Does C++11 guarantee memory ordering between a release fence and a consume operation?

735 views Asked by At

Consider the following code:

struct payload
{
    std::atomic< int > value;
};

std::atomic< payload* > pointer( nullptr );

void thread_a()
{
    payload* p = new payload();
    p->value.store( 10, std::memory_order_relaxed );
    std::atomic_thread_fence( std::memory_order_release );
    pointer.store( p, std::memory_order_relaxed );
}

void thread_b()
{
    payload* p = pointer.load( std::memory_order_consume );
    if ( p )
    {
        printf( "%d\n", p->value.load( std::memory_order_relaxed ) );
    }
}

Does C++ make any guarantees about the interaction of the fence in thread a with the consume operation in thread b?

I know that in this example case I can replace the fence + atomic store with a store-release and have it work.
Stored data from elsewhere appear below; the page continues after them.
(001)-oriented tetragonal TiAu$_{2}$ surface in I4/mmm, No. 139, terminated by Au over Ti by r2SCAN meta-GGA → WF 5.02 eV
cubic TiW in Fd$\bar{3}$m, No. 227, dilute Ba dopant by r2SCAN meta-GGA (remark: it replaces W) → ΔH$_{sol}$ at saturation 4.87 eV, volume change ΔV 11.9 Å³ per solute atom
SrErCuS3 in Cmcm, (130) surface, ending in Cu over SrS by r2SCAN meta-GGA (remark: 4f levels left out) → azimuthally averaged tensile surface stress 1.0 N/m
tetragonal GaAlSb$_{2}$ in P$\bar{4}$m2, No. 115, Si$_\text{Al}$ center by r2SCAN+rVV10 with HSE06 band edges → (+1/0) donor level above the valence band 1.09 eV, (+1/0) donor level below the conduction band 0.01 eV
rhombohedral Ti$_{5}$C$_{4}$N in R$\bar{3}$m, No. 166 by r2SCAN meta-GGA → shortest Ti–C bond length 2.12 angstrom, shortest Ti–N bond length 2.17 angstrom
triclinic Sc$_{2}$S$_{3}$ in P$\bar{1}$, No. 2, Cl$_\text{S}$ center, Wyckoff position 2i (0.35, 0.22, 0.38) by HSE06 hybrid DFT → (+1/0) donor level above the valence band 2.19 eV, (+1/0) donor level below the conduction band 0.04 eV
r-BS, F$_\text{S}$ center by r2SCAN+rVV10 with HSE06 band edges → unpaired-electron count n$_{unp}$ at a net charge of +1 0.00, unpaired-electron count n$_{unp}$ at a net charge of 0 1, unpaired-electron count n$_{unp}$ at a net charge of -1 0.00
monoclinic TiSnS$_{3}$ in P2$_{1}$/m, No. 11 by r2SCAN+rVV10 → monolayer work function 5.45 eV, layer thickness between outermost atomic planes 6.02 angstrom, repeat distance per layer in the bulk 8.72 angstrom, minimum interlayer atom–atom distance 3.57 angstrom
Cu6Sn5 in C2/c, dilute Ni solute by r2SCAN meta-GGA (remark: it replaces Cu; with a chemical potential of 0.0 eV for the replaced atom) → solution enthalpy referenced to the pure solute element -0.62 eV
hexagonal MoO$_{3}$ in P6$_{3}$/m, No. 176, F$_\text{O}$ center, Wyckoff site 6h, x = 0.01, y = 0.28, z = 0.25, in equilibrium with the competing phases the compound would decompose into by r2SCAN with HSE06 band edges (remark: further charges may be stable) → energy of formation for net charge +1 with the electron chemical potential at the VBM -1.77 eV, energy of formation for net charge 0 with the electron chemical potential at the VBM 0.70 eV
(210)-oriented cubic Mg$_{3}$ZnO$_{4}$ surface in P$\bar{4}$3m, No. 215, terminated by half a plane of Mg over half a plane of O, Mg (out of MgZn) and 2 O, from the bulk band edges by HSE06 hybrid DFT → VBM depth below vacuum 6.54 eV
Ti2Ni2GaSb in I-42d, Ti vacancy, in the growth that favours it most by r2SCAN with HSE06 band edges (remark: further charges may be stable) → defect formation energy E^f for a mid-gap Fermi level 3.03 eV
Al4SiC4 in P63mc, B on Si's site by HSE06 hybrid DFT (remark: further charges may be stable) → (0/-1) acceptor level above the valence band 0.54 eV, (0/-1) acceptor level below the conduction band 1.39 eV
triclinic SrGeO$_{3}$ in P$\bar{1}$, No. 2, v$_\text{Ge}$ center, Wyckoff position 2i (0.25, 0.79, 0.71) by r2SCAN with HSE06 band edges → (-3/-4) transition level above the valence band 4.12 eV, (-3/-4) transition level below the conduction band 1.13 eV
rock-salt ScAs in Fm-3m, (100) surface, ending in ScAs over ScAs by r2SCAN meta-GGA → surface formation energy 0.74 J m-2
rhombohedral Ca$_{2}$Pt$_{3}$O$_{8}$ in R$\bar{3}$m, No. 166, Cl$_\text{O}$ center, 6c site (0, 0, 0.1), in equilibrium with the host's decomposition products by r2SCAN with HSE06 band edges (remark: further charges may be stable) → defect formation energy E^f for a mid-gap Fermi level 2.28 eV
stannite Cu2CdGeSe4 in I-42m, Co on Cu's site, in the growth that favours it most by r2SCAN with HSE06 band edges (remark: further charges may be stable) → defect formation energy E^f for a mid-gap Fermi level 0.45 eV
Be2Ge2As3P in C2, Li on Be's site by r2SCAN with HSE06 band edges → (0/-1) acceptor level above the valence band 0.04 eV, (0/-1) acceptor level below the conduction band 1.29 eV
orthorhombic NH$_{4}$CsF$_{2}$ in Pnma, No. 62, S$_\text{F}$ center, 4c site (0.26, 0.25, 0.5), in equilibrium with the host's decomposition products by r2SCAN with HSE06 band edges (remark: further charges may be stable) → defect formation energy E^f for a mid-gap Fermi level 1.98 eV
bixbyite In$_{2}$O$_{3}$ in Ia$\bar{3}$, No. 206, Mg$_\text{In}$-v$_\text{In}$ pair by r2SCAN meta-GGA (remark: the host may rearrange around v_In(+1)) → complex binding energy (positive means attraction) for (Mg$_\text{In}$-v$_\text{In}$)[0] from Mg$_\text{In}$[-1] + v$_\text{In}$[+1] 0.93 eV
tetragonal Cu$_{2}$MgSnTe$_{4}$ in I$\bar{4}$2m, No. 121, Mg$_\text{Sn}$ center by r2SCAN+rVV10 with HSE06 band edges (remark: further charges may be stable) → (0/-1) acceptor level above the valence band 0.06 eV, (0/-1) acceptor level below the conduction band 0.87 eV, (-1/-2) double acceptor level above the valence band 0.34 eV, (-1/-2) double acceptor level below the conduction band 0.59 eV
BaAl4O7 in Pmn21, interstitial O, in the growth that favours it most by r2SCAN with HSE06 band edges (remark: further charges may be stable) → defect formation energy E^f for a mid-gap Fermi level 1.71 eV
diamond cubic Si, C$_\text{Si}$-In$_\text{Si}$ pair by HSE06 hybrid DFT → total magnetization for charge state q = 0 1 Bohr magnetons, total magnetization for charge state q = -1 0 Bohr magnetons
tetragonal Ca$_{2}$MgZnBi$_{4}$ in I$\bar{4}$m2, No. 119, v$_\text{Bi}$[0] center, bismuth-rich environment, lattice site 4f at (x, y, z) = (0, 0.5, 0.5) by r2SCAN+rVV10 → E$_{f}$ (unrelaxed) 0.94 eV
β-Ga$_{2}$Se$_{3}$, v$_\text{Se}$ center, 4a site at (0.13, 0.41, 0.36) by HSE06 hybrid DFT (remark: further charges may be stable) → (+2/0) transition level above the valence band 0.27 eV, (+2/0) transition level below the conduction band 1.84 eV, (0/-2) transition level above the valence band 1.92 eV, (0/-2) transition level below the conduction band 0.19 eV
GaAl3P4 in P-43m, (110) surface, ending in GaAlP2 over Al2P2, from the bulk band edges by r2SCAN meta-GGA → electron affinity χ 3.97 eV
cubic MgO in Fm$\bar{3}$m, No. 225, H$_\text{i}$ center by HSE06 hybrid DFT → metastable (+1/0) donor level above the valence band 5.52 eV, metastable (+1/0) donor level below the conduction band 1.02 eV, metastable (0/-1) acceptor level above the valence band 4.17 eV, metastable (0/-1) acceptor level below the conduction band 2.37 eV
(110)-oriented monoclinic Sc$_{8}$As$_{4}$Se$_{3}$ surface in C2/m, No. 12, terminated by Sc (out of 4 Sc) over As$_{2}$Se, 4 Sc and As$_{2}$Se$_{2}$ by r2SCAN meta-GGA → WF 2.50 eV
Lu2MoO6 in I-42m, (102) surface, ending in O (out of LuO2) over LuO (out of LuO2) and MoO2 by r2SCAN meta-GGA → surface formation energy 0.90 J m-2
rutile SnO2 in P42/mnm, In on Sn's site next to Sb on Sn's site by HSE06 hybrid DFT → complex binding energy (positive means attraction) for (In$_\text{Sn}$-Sb$_\text{Sn}$)[+1] from In$_\text{Sn}$[0] + Sb$_\text{Sn}$[+1] 0.26 eV, complex binding energy (positive means attraction) for (In$_\text{Sn}$-Sb$_\text{Sn}$)[0] from In$_\text{Sn}$[-1] + Sb$_\text{Sn}$[+1] 0.53 eV
rutile GeO$_{2}$, Al$_\text{Ge}$-Ga$_\text{Ge}$ pair by PBE0 → (0/-1) acceptor level above the valence band 0.63 eV, (-1/-2) double acceptor level above the valence band 1.23 eV
(111)-oriented orthorhombic BaRu$_{2}$Ge$_{2}$ surface in Fddd, No. 70, terminated by Ba over Ge by r2SCAN meta-GGA → surface formation energy 1.08 J m-2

But my question is about this particular case using the fence.

Reading the standard text I can find clauses about the interaction of a release fence with an acquire fence, and of a release fence with an acquire operation, but nothing about the interaction of a release fence and a consume operation.

Replacing the consume with an acquire would make the code standards-compliant, I think. But as far as I understand the memory ordering constraints implemented by processors, I should only really require the weaker 'consume' ordering in thread b, as the memory barrier forces all stores in thread a to be visible before the store to the pointer, and reading the payload is dependent on the read from the pointer.

Does the standard agree?

2

There are 2 answers

3
Tsyvarev On

Your code works.

I know that in this example case I can replace the fence + atomic store with a store-release and have it work. But my question is about this particular case using the fence.
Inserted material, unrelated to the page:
Simulation summary

We ran r2SCAN on Na4Li8Sn3P in Pm-3m and found that its magnetic moment is 0.0 μB per atom. As measured, In2Te3 (F-43m) has a formation enthalpy of -47 kcal/mol (298 K). When In2Te3 in R-3m is calculated with HSE06+D3, the formation energy is -0.3 eV per atom. We ran PBEsol on Ta2Fe4GaAl in P4/mmm and found that its volume is 12 Å³ per atom. When the (1 1 0) ScTi2Ru3 surface in Cmmm is calculated with r2SCAN, the surface energy is 2.7 J/m². We ran r2SCAN+rVV10 on the (1 0 0) Cd4SiAs4 surface in P-42_1c (remark: perhaps lowered by a distortion) and found that its surface energy is 0.5 J/m². We ran r2SCAN on NiSi2 in Fm-3m and found that its bulk modulus is 162 GPa. We ran Boltzmann equation in PET-MAD, on a structure that the potential relaxed and DFT didn't on TlLaIn12Te20 in C2 (temperature: 300) and found that its share of the lattice thermal conductivity that is tunnelling between modes at 300 K by the Boltzmann equation in a learned potential is 23.83 %, its share of the heat-carrying phonons' scattering that is by four-phonon collisions at 300 K by the Boltzmann equation in a learned potential is 15.3 %, its free path beyond which half of the heat is carried at 300 K by the Boltzmann equation in a learned potential is 32.0 nm, its lattice thermal conductivity along a at 300 K by the Boltzmann equation in a learned potential is 0.38 W/(m K), its lattice thermal conductivity along b at 300 K by the Boltzmann equation in a learned potential is 0.25 W/(m K) and its lattice thermal conductivity along c at 300 K by the Boltzmann equation in a learned potential is 0.40 W/(m K). When the (01-12) BaNi3P7 surface in R3m is calculated with r2SCAN (remark: perhaps lowered by a distortion), the surface energy is 0.3 J/m². When Cs4BaSr3Sb3AsO12 in P3 is calculated with r2SCAN, the shear modulus is 19 GPa and the Young's modulus is 48 GPa. We ran r2SCAN on the (310) surface of Ag5InSn in C2/c and found that its surface energy is 0.8 J/m². When Mg17HgSi9 in R3 is calculated with r2SCAN, the magnetic moment is 0.0 μB per atom. When the (01-11) Lu2O2Te surface in P-3m1 is calculated with r2SCAN, the surface energy is 0.5 J/m². We ran r2SCAN on BaTiO(BO3)F in P1 and found that its density is 4.26 g/cm³, its energy above competing phases is 112 meV/atom and its cohesive energy is 6.35 eV/atom. When cubic perovskite BaZrO3 is calculated with the Bethe-Salpeter equation (on r2SCAN's bands), the binding energy of the lowest singlet exciton by the Bethe-Salpeter equation is 0.346 eV, the height of the first bright exciton above the lowest singlet is 19 meV, the separation of the lowest singlet from the first that isn't dark is 19 meV, the total oscillator strength of the first bright exciton is 2.23 per nm³, the best-polarised oscillator strength of the first bright exciton is 2.2 per nm³ and the height of the lowest singlet exciton above the lowest triplet is 23.9 meV. When (NF3)(CF4) in P2_1/c is calculated with the Bethe-Salpeter equation for an X-ray absorption spectrum (on r2SCAN's bands), the cross-section at the first peak of the N K edge by the Bethe-Salpeter equation is 24.65 Mb. When LiCa3Mg5P5S in P3m1 is calculated with HSE06, the theoretical band gap is 2.0 eV. We ran r2SCAN on Cu2ZnAl in P-3m1 and found that its phonon-limited resistivity at 300 K is 5 μΩ cm. We ran r2SCAN on Li3Zn2Sn4 in P6_3/mmc and found that its shear modulus is 15 GPa and its Young's modulus is 41 GPa. We ran r2SCAN+rVV10 on Sb4TeSe5 in R-3m and found that its bulk modulus is 34 GPa. We ran r2SCAN on Ni5Zn3 in Cmmm and found that its density is 9.01 g/cm³, its energy above competing phases is 28 meV/atom, its cohesive energy is 3.62 eV/atom and its states at Fermi level is 0.66 per eV per atom. We ran r2SCAN on Nb2S in P4/mmm and found that its spin polarisation of the current, negative for the minority spin is 0.00 %, its lowest plasma frequency of any direction is 1.75 eV, its highest plasma frequency of any direction is 4.04 eV, its resistivity times mean free path is 18.1 10⁻¹⁶ Ω m², its resistivity times mean free path, along the best axis is 13.5 10⁻¹⁶ Ω m² and its resistivity times mean free path, along the worst axis is 56.6 10⁻¹⁶ Ω m². When MgCd4Te5 in I-4m2 is calculated with r2SCAN+rVV10, the shear modulus is 13 GPa and the Young's modulus is 36 GPa. We ran r2SCAN on W2RhPt3 in Cm and found that its magnetic moment is 0.0 μB per atom. When NaLi3Cu2Sn2 in R3m is calculated with r2SCAN, the formation energy is -0.2 eV per atom.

Fence with relaxed atomic operation is stronger than corresponded atomic operation. E.g. (from http://en.cppreference.com/w/cpp/atomic/atomic_thread_fence, Notes):

While an atomic store-release operation prevents all preceding writes from moving past the store-release, an atomic_thread_fence with memory_order_release ordering prevents all preceding writes from moving past all subsequent stores.

0
curiousguy On

Although that's clearly the intent, the way the interaction of fences and atomic operations is specified means that only listed combinations are officially supported. (That style of specification is not only verbose, difficult to read, even more difficult to turn into a valid intuition, it's easy to make incomplete.)

I see nothing in the standard supporting pairing a consume operation with a release barrier even though it's impossible for a normal implementation to not support, except by special effort during global program optimization to detect that particular use case and deliberately break it.